What a percentage taken every year does to a pot over decades is its own article: "What do investment fees really cost over 20 or 30 years?" The same arithmetic applies to the advice line as to every other line.
Asking is normal
Every one of the four structures is disclosable up front — clients are entitled to the answer before committing to anything. The question is not rude; it is the system working as designed.
And it doubles as a quality signal. A planner who explains their fee structure without flinching — this is what I charge, this is how it reaches me, this is what it pays for — is demonstrating the same transparency their advice will have. The full first-meeting list is in "What questions should you ask a planner in the first meeting?"
What "free" advice means
Advice that costs nothing at the point of delivery is still being paid for — by someone, from somewhere. Usually that somewhere is a product: commission or fees built into whatever gets sold fund the conversation that sold it.

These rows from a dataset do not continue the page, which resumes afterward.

Computed values

Calculations on the (0001) surface of Sn2Sb2O3F12 (R-3c) with HSE06, with the vacuum from r2SCAN+rVV10 yield an ionisation potential at the HSE06 level of 11.39 eV and a HSE06 electron affinity of the most stable surface of 7.27 eV.

Experiment gives the (110) surface of GaP (F-43m) an ionisation energy of 5.98 eV (single crystal, (110) face, 1x1 surface) and an electron affinity of 3.74 eV ((110) face, photoemission ionisation energy less the band gap). Calculations on a (110) slab of zinc blende gallium(III) phosphide with HSE06, with the vacuum from r2SCAN+rVV10 yield an ionisation potential at the HSE06 level of 5.74 eV and an EA (HSE06) of 3.49 eV.

With HSE06, with the vacuum from r2SCAN+rVV10, we obtain for the (001) surface of Al3AsTe3 (Cm) an ionisation potential at the HSE06 level of 5.28 eV and a HSE06 electron affinity of the most stable surface of 4.10 eV.

With HSE06, with the vacuum from r2SCAN+rVV10, we obtain for a (112) slab of CdNa2Br2F2 (I4/mmm) an ionisation potential at the HSE06 level of 7.64 eV and an EA (HSE06) of 3.27 eV.

With HSE06, with the vacuum from r2SCAN+rVV10, we obtain for the (11-1) surface of Tl8Si3Te4Se6 (C2) an ionisation potential at the HSE06 level of 4.79 eV and an EA (HSE06) of 3.24 eV.

With HSE06, with the vacuum from r2SCAN+rVV10, we obtain for a (0001) slab of Cd2SrBr6 (P-31m) (against: CdTe) an ionisation potential at the HSE06 level of 8.07 eV and an EA (HSE06) of 3.86 eV.

With HSE06, with the vacuum from r2SCAN+rVV10, we obtain for a (001) slab of indium oxybromide (Pmmn) an ionisation potential at the HSE06 level of 7.92 eV and an EA (HSE06) of 4.66 eV.

Calculations on a (10-1) slab of PdLi2O3 (C2/m) with HSE06, with the vacuum from r2SCAN+rVV10 yield an ionisation potential at the HSE06 level of 6.78 eV and a HSE06 electron affinity of the most stable surface of 3.55 eV.

With HSE06, with the vacuum from r2SCAN+rVV10, we obtain for the (001) surface of CdGa2S4 (P-4m2) an ionisation potential at the HSE06 level of 6.98 eV and a HSE06 electron affinity of the most stable surface of 5.21 eV.

Measurements on GeSe0.5S0.5 (alloy, Pnma) find an ionisation energy of 5.6 eV (XPS). With HSE06, with the vacuum from r2SCAN+rVV10, we obtain for a (100) slab of ordered GeSe0.5S0.5 (P21/m) an ionisation potential at the HSE06 level of 5.03 eV and a HSE06 electron affinity of the most stable surface of 3.50 eV.

Calculations on the (11-20) surface of ScAlO3 (R3c) (against: InP) with HSE06, with the vacuum from r2SCAN yield an ionisation potential at the HSE06 level of 8.04 eV and an EA (HSE06) of 1.39 eV.

With HSE06, with the vacuum from r2SCAN+rVV10, we obtain for a (010) slab of AgTl2PS4 (C222) an ionisation potential at the HSE06 level of 4.59 eV and a HSE06 electron affinity of the most stable surface of 2.52 eV.

With HSE06, with the vacuum from r2SCAN+rVV10, we obtain for a (110) slab of sulvanite-type copper tantalum selenide an ionisation potential at the HSE06 level of 5.25 eV and a HSE06 electron affinity of the most stable surface of 2.81 eV.

Calculations on a (0001) slab of ThBi2O4S (R-3m) (against: water) with HSE06, with the vacuum from r2SCAN+rVV10 yield an ionisation potential at the HSE06 level of 6.88 eV and an EA (HSE06) of 3.83 eV.

Calculations on a (0001) slab of hafnium dichloride (R-3m) with HSE06, with the vacuum from r2SCAN+rVV10 yield an ionisation potential at the HSE06 level of 3.96 eV and a HSE06 electron affinity of the most stable surface of 2.59 eV.

Calculations on the (0001) surface of Si3As2I3 (P-3) with HSE06, with the vacuum from r2SCAN+rVV10 yield an ionisation potential at the HSE06 level of 5.78 eV and a HSE06 electron affinity of the most stable surface of 3.49 eV.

That is not automatically sinister — regulated commission is a legitimate, capped structure, and many good advisers work within it. It is simply a fact worth having: "free" describes who sends the invoice, not whether one exists. The follow-up question is the useful one — *which product pays you, and how much of my money does it route back?*
The comparison that actually matters
Structures differ in what they reward. A percentage of assets pays the planner more as the pot grows; a fixed fee costs the same whether the pot is large or small; commission pays when a product is placed. None of these is inherently right — but each shapes incentives differently, and knowing which structure is in play is how the incentives become visible.
A financial needs analysis done properly — see "What is a financial needs analysis (FNA)?" — puts the fee conversation on solid ground: the cost of the advice can be weighed against gaps that have actually been measured.
Terms used on this page
- EAC (effective annual cost)
- South Africa’s standard for disclosing what an investment really costs: one comparable yearly percentage, split into fund management, administration, advice and other costs.